18.3 Representing variation with the SD

ggpubr has a very hand function for calcualting means and plotting error bars around them. ggerrorplot() (gg error plot) is the main function, and the “desc_stat = …” arguement defines what exactly to plot.

If for some reason you just want to plot means use “desc_stat = ‘mean’”, with mean quoted.

For the standard deviation use “desc_stat = ‘mean_sd’” (Note that any time you have a plot with errorbarrs – and if you plot means you should have error bars – you need to define at least in the figure legend what the error bars are.)

ggerrorplot(data = my.frogs,
            desc_stat = "mean_sd",
          y = "mass",
          x = "sex")

Again, the standard deviation is a measure of variation.
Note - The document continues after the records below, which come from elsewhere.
Calculated properties

Crystal & Symmetry & System & Theory & Remark & Average volume per atom [A^3/atom] & observed \\
\hline
Cl1 F2 V1 & P4/mmm, no. 123 & +0.5% biaxial strain in the (110) plane & PET-OMat-S (machine-learned potential) & - & 19 & - \\
O3-NaCrO₂ & - & - & DFT-r2SCAN & not the ground state & 10 & - \\
BaFe9P5 & P63/mmc & - & DFT-PBE & - & 13 & - \\
Ni20 P6 Pr1 Sm2 & Fm3̄m, no. 225 & - & DFT-PBE & - & 13 & - \\
ordered Ge₀.₅Sn₀.₅O₂ & Cmmm, no. 65 & - & DFT (LDA) & - & 10 & - \\
B2 ZrRu & - & - & DFT-PBEsol & - & 17 & volume = 17.21 Å³/atom (diffraction) \\
Hf2CB & R-3m & - & DFT (LDA) & - & 13 & - \\
Se2 Sn1 & P4₂/mnm, no. 136 & - & DFT-PBE & - & 30 & Se2 Sn1 (P-3m1): volume = 25.73 Å³/atom (diffraction) \\
As1 Ga5 N1 P3 & Cm, no. 8 & - & GFN1-xTB (tight binding) & - & 21 & - \\
In3GaP2As2 & Amm2 & at 1 GPa & DFT-PBEsol & - & 25 & - \\
Al1 Fe1 La2 O6 & Fm3̄m, no. 225 & - & PBEsol+U & doubtful & 11 & - \\
Co6 Ta1 W1 & P4/mmm, no. 123 & - & vdW-DF-cx & - & 11 & - \\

18.3.1 Representing precision with the SE

ggerrorplot() actually defaults to making a plot of the mean +/- 1 standard error (SE).

ggerrorplot(data = my.frogs,
          y = "mass",
          x = "sex")

The means and 95% confidence interval are plotted with “desc_stat = ‘mean_ci’”

ggerrorplot(data = my.frogs,
          y = "mass",
          x = "sex",
          desc_stat = "mean_ci")

Again, the SE and 95% CI are measure of precision. There can be lots of variation in a dataset (SD is high) but if you have collected a lot of data (N is arge), you should be able to estimate the mean with precision. In general, the more data you have, the more precise your estimate will be.

You can see how more data increases precision by comparing the entire frogarms dataset against your personal subset. We can assign each plot to an object using the assignment operator “<-” and then plot them side by side with plot_grid() from cowplot.

#your data
gg.my.frogs <- ggerrorplot(data = my.frogs,
          y = "mass",
          x = "sex",
          desc_stat = "mean_ci",
          ylim = c(1.25,3.75))

#all of the forgm data
gg.all.frogs <- ggerrorplot(data = frogarms, #changed data = ...
          y = "mass",
          x = "sex",
          desc_stat = "mean_ci",
          ylim = c(1.25,3.75))

Now plot them together using cowplot::plot_grid(). Then means will be different because of random variation between the subsamples. What happens to the error bars?.

plot_grid(gg.my.frogs, 
          gg.all.frogs,
          labels = c("my frogs","all frogs"))

Now, what if instead of the 95% CI we plotted the SD? What do you think that will look like? Adapt the code from above by changing “desc_stat = ‘mean_ci’” to “desc_stat = ‘mean_sd’”.